You maybe zoom up a bit more on Christmas Day or something like that. Those kinds of things happen. But it's a very predictable workload. Those things, tune them down, run them on some machines that are 90% busy, and they stay 90% busy. But there's a huge proportion of workloads out there that are very spiky, and those ones, I think, are going to go to Lambda relatively quickly. I think, given the recent announcements, I think that gives it basically an architectural endorsement as a pattern, that everyone is now doing it.

You're not locked into AWS if you choose this pattern. You can run it on Google and IBM and soon Azure and, I think, Iron.io lets you have a similar thing for running it in their data center. Have we got some some Iron.io people? Yeah, okay. Anyone here from Serverless, the company? I think they're in Oakland or something. I don't know.

I've been gradually seeing that built, and I think it's got a lot of attraction for enterprise. It's also a very highly secured environment, so you have to have a AWS role, IAM role, and the security is very, very locked down, and this little clump of code can only read from this S3 bucket, and it can only write to that DynamoDB, and it only sees what came in here, and it can't do anything else, and it only exists for one second.

How would you break into it? The whole idea of code exploits becomes basically meaningless in this environment, so I think that there's a place for it in highly secure computing architectures as well, that you are building the system with a lot of very, very intrinisically secure architecture in there.

Transitioning from Netflix to VC

If you ever get a chance to join a VC firm, do it. It's very hard to get in, is the trouble. I don't know quite how I managed to sneak in one day when they weren't looking or something. That's how it feels. It's difficult to get in, but it's a good environment. What I like particularly, is that I get to talk to people that have yet to create a company.

I'm having a series of conversations over the last week with somebody that hasn't even left the company he's currently at. He's whiteboarding stuff, he's trying to figure out what to build, and that is fascinating. Love those kinds of discussions.

We don't do that many seed investments because we're a bigger fund. We mostly do the A and the B round, but we want to know who the interesting seeds are because we want to keep track of them. So when you come in for your A round, we know you.

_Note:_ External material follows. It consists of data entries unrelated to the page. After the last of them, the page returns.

Calculated properties

Q: What does r2SCAN+rVV10 give for bis(diethylamino)silane adsorbed on amorphous SiO2 surface with an OH density of 4.1 nm⁻² (in-plane cell area 1.45 nm²) (remark: not checked against measurements; one patch of a glass that a learned potential made; the reference surface relaxed to a lower form; the slab has a lower form)?
A: The molecular adsorption energy (negative if bound) is -1.17 eV.

Q: What does ωB97M-V//r2SCAN+rVV10 give for tetrakis(dimethylamido)molybdenum adsorbed on amorphous Si3N4 with 4.3 NH2 and 4.3 NH per nm² (1.16 nm² cell) (remark: not checked against measurements; one patch of a glass that a learned potential made; the reference surface relaxed to a lower form; the slab has a lower form)?
A: The molecular adsorption energy (negative if bound) is -0.95 eV.

Task: estimate the rev-vdW-DF2//r2SCAN+rVV10 result for bis(ethylcyclopentadienyl)ruthenium adsorbed on a full inhibitor layer of benzotriazole (bound by benzotriazole → C6H5N3*; 1.9 per nm²), less one molecule per cell, on clean Ru(0001) (in-plane cell area 1.57 nm²) (remark: not checked against measurements).
Answer: molecular adsorption energy (negative if bound) -1.06 eV

Task: estimate the optB88-vdW//r2SCAN+rVV10 result for HfCl4 adsorbed on a full inhibitor layer of C6H6 (bound by C6H6 → C6H5* + ½ H2; 2.7 per nm²) on clean W(110) (in-plane cell area 1.48 nm²) (remark: not checked against measurements).
Answer: molecular adsorption energy (negative if bound) -0.68 eV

It's quite a common quote: "If you want money from a VC person, ask for advice. And if you want advice, ask for money." That's the way it actually works. And so, getting to know people in the VC community way in advance of going and needing money is the way that you actually get money. It's a trust-based business.

A lot of what I'm doing is getting feelers out to people, building up trust on both sides, that we know them, we know what's going on, we know what state they are, and we know when they're going to need money. We can go in and say, "Do you need money now? A little bit earlier?" so that you don't talk to those other guys, those kinds of things, to the people we like. That's the thing that we're doing.

Operationally, I was already spending a lot of my time at conferences, doing, effectively, technical PR stuff, technology PR for Netflix. So that piece feels the same, and I affect in more conferences and do them in other different pieces of the world.

The hands-on stuff I used to do, the real technology architecture that I did between groups mostly, I was mostly trying to get different groups at Netflix to coordinate better, and trying to find good ideas here and spread them around. I'm doing that across companies now, so I still do that.

But my architecture role is mostly across large enterprises that I talk to and startups that I'm helping and portfolio companies that I'm helping. It's more reshuffled some of the priorities around a bit, but it didn't change a lot of what I actually do day to day. But I do have this odd position of being a technologist in a VC firm, and there aren't very many people who are permanent employees of a VC firm who are technologists. A lot of people are entrepreneurs in residence, which is a temporary position. Thank you.